Skeleton shapes are made with balls of modelling clay and straws.
This shows a cube and a skeleton cube:
How many balls of modelling clay and how many straws does it take to make the cube?
Here are some piles of modelling clay balls and straws:
Look at the shapes below and decide which piles are needed to make a skeleton of each shape.
How do you know which piles go with which shape?
Why do this problem?
This problem helps children begin to become familiar with the various properties of common geometric solid shapes, concentrating on edges and vertices. It also helps in promoting discussion and experimentation. Naming the shapes should be a help during discussion and description of what has been done, rather
than being an exercise in its own right.
Before doing this problem children should have had plenty of free play building with sets of solid shapes so that they begin to get a feel for their properties. They should also have chance to experiment with building skeleton shapes either with a specific kit or with drinking straws and modelling clay/plasticine.
You could start on the problem by asking the group to tell you what they know about cubes. Using a large cube, ask them to count the faces, the edges and the vertices (corners). (Avoid the word "side" which can be confusing when discussing 3D shapes and use instead "face" and "edge".)
After this you could encourage the group to work in pairs on the problem from a printed sheet
so that they are able to talk through their ideas with a partner. It is essential that children have real 3D shapes to handle and count as they work and if at all possible they should have opportunity to experiment by making skeleton shapes as
well. This sheet
might be useful for recording for those children who would find making their own table for results difficult.
How many edges did you count? What does this tell you about the number of straws we need?
How many corners did you count? What does this tell you about the number of balls of modelling clay we need?
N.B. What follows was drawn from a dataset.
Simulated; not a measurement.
{"formula": "Co3MnSe4", "space_group": "P-43m", "property": "magnetic ground state among collinear orders", "method": {"name": "r²SCAN", "program": "dft", "known_error": "On insulators without a U in our tests, it told rightly whether a magnet has a net moment or is an antiferromagnet in 124 of 135, missed measured ordered moments by 0.4 μB on average, and gave an order to 9 of 22 that really have none. Its competing phases and elements may have used one too. Put on one zero, their energies agreed within 0.13 meV per atom in nine of ten, but about one magnetic run in fifty ended in another state."}, "notes": ["The moments are spins alone, and a site's is that within a sphere whose radius is about 0.4 of its atom's shortest bond.", "r²SCAN's large moments can open a gap in a chalcogenide or pnictide of Fe, Co or Ni that is really a metal, as FeSe is, though a real gap may also be over twice as wide."], "caution": "Some of these results are doubtful; see the notes after them.", "values": {"magnetic_order": "antiferromagnetic", "kind_of_order_is_decided_in_this_method": true, "net_moment_μB_per_formula_unit": 0.0, "site_moments_μB": {"Co": [2.22, -2.22, 2.16, -2.16], "Mn": [3.71, -3.71], "Se": [0.11, -0.11, 0.05, -0.05]}, "list_of_orders": [{"order": "spins opposed in 5/6 of the Co–Mn pairs at 2.81 Å and 1/3 of the Co–Co pairs at 3.97 Å", "energy_meV_per_magnetic_atom": -3.8}, {"order": "Co opposed to Mn (spins opposed in all of the Co–Mn pairs at 2.81 Å and none of the Co–Co pairs at 3.97 Å)", "energy_meV_per_magnetic_atom": 0}, {"order": "the ground state's order (spins opposed in 2/3 of the Co–Mn pairs at 2.81 Å and half of the Co–Co pairs at 3.97 Å)", "energy_meV_per_magnetic_atom": 5.9}]}, "structure": {"cell": {"a": 5.556}, "sites": [["Co", "3c", 0, 0.5, 0.5], ["Mn", "1b", 0.5, 0.5, 0.5], ["Se", "4e", 0.244, 0.244, 0.244]], "relaxed_in": "r²SCAN", "starting_structure": "a calculated one from the Alexandria database"}, "ground_state": {"method": "r²SCAN", "program": "dft", "energy_above_hull_meV_per_atom": 66}, "notes_on_the_results": {"notes": ["By their coarse meshes of k-points, the list's energies can be several meV off.", "Spins are opposed in 2/3 of the Co–Mn pairs at 2.78 Å and in half of the Co–Co pairs at 3.93 Å.", "This is the lowest state found from eight collinear starts. The list's distances and energies, per Co or Mn atom, are from rougher runs with fewer k-points, on the structure relaxed from parallel spins. With the two compared states relaxed and with the full k-points, this state lies 12.1 meV per Co or Mn atom below the state that parallel spins led to. The order that is lowest in the list ends 0.4 meV per Co or Mn atom above this one. Some spins of a parallel start turned over by themselves, so there is no relaxed parallel state to compare with. The list leaves out further states, from +26 up.", "In its magnetic order, a distortion strains the crystal by up to 1.8% and shifts atoms by up to 0.06 Å, which is averaged out in the structure that is given. Before that averaging, 1/3 of Co has 4 Se (3 at 2.41 and 1 at 2.44 Å) and 2/3 has 4 Se at 2.39 to 2.46 Å."]}}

How many edges meet at this corner?
Children could find other solid shapes and continue the activity. They could also record by drawing the shapes they have used on isometric paper although this is rather tricky!
Start by counting the faces on a cube - a large dice might be useful - and then the edges and finally the vertices. A non-permanent pen could be used to mark a real shape if children are having difficulty keeping track of their counting.